Professor of Sociology, Birzeit University
The contested interpretation of what happened in the war of 1948 gave rise to a major debate about the uses of official archives, and the absent voice of the Palestinian marginalized groups of peasants, women and the urban poor. The debate initially took the form of an ideological war between established Israeli historians and the critical New Historians, in which Palestinians were the objects but not the subjects of this debate. The use of memoirs, diaries, and village memorial testimonials became the instrument of Palestinian historians to compensate for the absent archives—an absence basically caused by the institutional destruction of their society, the pillage of its records. I will argue that it is futile to look for Palestinian revisionist historians as equivalent to the Israeli New Historians, since there is not ‘official’ Palestinian history to respond to. Instead a historiographical tradition emerged since the 1967 war that attempts at providing documentation and interpretation at the same time.
I will discuss major trends in the new Palestinian historical writings about the 1948 war. While they are not exactly ‘revisionist’ in the sense the New Israeli historians are revisionists, the Palestinians nevertheless contributed to the transcending of the fixations of earlier historians on issues of dispersal and exile in favor attempting to provide answers to deeper enquiries as to what happened in the Nakba. I discuss here five major works in this new tradition: Rashid Khalidi’s explanation the military debable as a consequence of the popular rebellion of 1936 and the subsequent destruction of the Urban economy; the alternate nationalist discourse developed by Rosemary Sayigh through a focus on the subaltern and the silenced voices of rural women; the investigation of local history as a means of explaining the event of '48 by focusing on the variety of local dynamics involng local resistance, defiance and collaboration, in which adaptation to superior force was a key to survival; the examination of military reports from Jaffa in the final days of the war (Ishkinta, Nazer, and Abu Jbein) reveal the dynamics of conflict between local militias (Najjadeh) and Arab volunteers that contributed significantly to the exodus of the civilian population during the final stages for the war; finally the study by Abbad Yehya show how dispossessed peasants were arming themselves and simultnatiosly engaged in class conflict with local landlords.

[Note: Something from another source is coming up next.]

DFT results

Within DFT (PBE), WCaN₂ (P6₃/mmc) is found to have a net moment of 0.00 μB per atom. Within DD-RSH-CAM with spin-orbit coupling, NaLiTe (P-62m) is found to have a theoretical band gap of 3.66 eV. Within DFT (r2SCAN), OsNbSb (F-43m) is found to have a volume of 19.9 Å³ per atom. YAuSn (R3m) was studied in r2SCAN+rVV10, where its density equals 9.30 g/cm³, its energy above competing phases equals 32 meV/atom, its cohesive energy equals 4.81 eV/atom and its states at Fermi level equals 0.12 per eV per atom. CsLuBiF7 (Cmcm) was studied in HSE06, of the electrons alone, at long wavelengths, where its refractive index equals 1.530 and its birefringence equals 0.017. Within DFT (r2SCAN), Y₂EuS₄ (I-42d) is found to have a theoretical least direct gap of 0.30 eV. Y3NiSi3 (Imm2) was studied in DFT (r2SCAN), where its density equals 4.77 g/cm³, its cohesive energy equals 5.28 eV/atom and its states at Fermi level equals 0.63 per eV per atom. Within DFT (PBE), InRhY (Pnma) is found to have a net moment of 0.00 μB per atom. TaAlP₂N₆ (C2/c) was studied in DFT (r2SCAN), where its theoretical band gap equals 1.93 eV. C40 CrSi2 (P6222) was studied in DFT (r2SCAN), where its shear modulus equals 176 GPa and its Young's modulus equals 416 GPa. In experiments on CrSi2 (P6222), the shear modulus is 147 GPa and the Young's modulus is 347 GPa. CrNa₄SeCl₃ (P4/nmm) was studied in DFT (r2SCAN), where its energy of formation equals -1.63 eV per atom. Within HSEsol, SrLiP (P6₃/mmc) is found to have a theoretical band gap of 1.95 eV.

Salim Tamari is professor of sociology at Birzeit University and an adjunct professor at the Center for Contemporary Arab Studies at Georgetown University. He has authored several works on urban culture, political sociology, biography and social history, and the social history of the Eastern Mediterranean. Recent publications include: Year of the Locust: Palestine and Syria during WWI (UC Press, 2010) Ihsan's War: The Intimate Life of an Ottoman Soldier (IPS, Beirut, 2008); The Mountain Against the Sea (University of California Press, 2008); Biography and Social History of Bilad al Sham (edited with I. Nassar,2007, Beirut IPS); Pilgrims, Lepers, and Stuffed Cabbage: Essays on Jerusalem's Cultural History (edited, with I. Nassar, IJS, 2005) and Essays on the Cultural History of Ottoman and Mandate Jerusalem (editor, IJS, 2005).
Tamari has served as visiting professor, University of California at Berkeley (2005, 2007, 2008); Eric Lane Fellow, Cambridge University (2008); lecturer in Mediterranean Studies Venice University (2002-present); among other posts.